▸ **Problem description**:
Decide whether each of these statements agrees with the text on probability and conditional probability that comes first in the material below. For each one, answer yes or no and quote the deciding words of the text exactly.
1. An impossible event has a probability value of 1.
2. When a coin is flipped, heads and tails are equally likely.
3. The basic principle for calculating the probability of an event leaves out scenarios with dependent events.

These are the key concepts you need to understand to accurately answer the question.

Probability
Probability is a way to measure the likelihood of an event occurring. It helps us understand how certain or uncertain things are. For any given event, probability values range from 0 (impossible) to 1 (certain).
For example, when flipping a coin, the probability of landing on heads is 0.5, as there are two equally likely outcomes: heads and tails.
In general terms, the probability of an event is calculated as:
  • \( P(A) = \frac{\text{Number of favorable outcomes for event A}}{\text{Total number of possible outcomes}} \)
This basic principle applies across all types of probability scenarios, including those involving dependent events.
Conditional Probability
Conditional probability takes the concept of probability a step further by considering how one event impacts the chance of another event occurring. Specifically, it is the probability of an event happening given that another event has already occurred.
To calculate conditional probability, we use the formula:
  • \( P(B|A) = \frac{P(A \text{ and } B)}{P(A)} \)

▸ **Information shown**:
DFT results

* a-InGaZnO (In:Ga:Zn = 3:2:1), Ga atom (bonded to 5 O; 3.50 Å from the defect) at an O vacancy (charge 0; the missing O was bonded to 2 In and 2 Ga; nearest metals In at 1.9 Å, Ga at 2.2 Å, In at 2.3 Å, Ga at 2.4 Å and In at 2.9 Å): HSE06 on r2SCAN geometries (remark: such values missed their lab check; a learned potential made the glass) gallium-71 quadrupolar coupling C_Q 17.1 MHz
* a-InGaZnO (In:Ga:Zn = 1:3:2), O atom (bonded to 1 In, 1 Ga and 1 Zn; to 2 In and 1 Zn without the defect; 2.68 Å from the defect) at interstitial H (charge -1; as H on metal; nearest metals Zn at 1.9 Å, In at 1.9 Å, Ga at 2.6 Å, In at 2.8 Å and Zn at 2.8 Å): LAK on r2SCAN geometries (remark: such values missed their lab check; a learned potential made the glass; usually not the lowest form at this charge; includes a lasting rearrangement of the glass) NQCC C_Q for ¹⁷O 5.04 MHz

Simulation summary

K3NaMo2O8 (C2/c); DFT-HSE06; theoretical E_g (direct): 6.00 eV; theoretical electronic band gap E_g with SOC included: 5.98 eV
First-principles data

MgO (F-43m), (110) surface, 11.4 Å film by HSE06+D3(BJ) => calculated smallest direct gap 4.641 eV; vs measured: bulk MgO (Fm-3m): band gap = 7.7 eV (direct, optical)
niccolite (nickel monoarsenide), (112̄0) facet, 9.1 Å thick layer by PBEsol => work function 4.93 eV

▸ **Task output**:
1. No: "probability values range from 0 (impossible) to 1 (certain)"
2. Yes: "there are two equally likely outcomes: heads and tails"
3. No: "This basic principle applies across all types of probability scenarios, including those involving dependent events."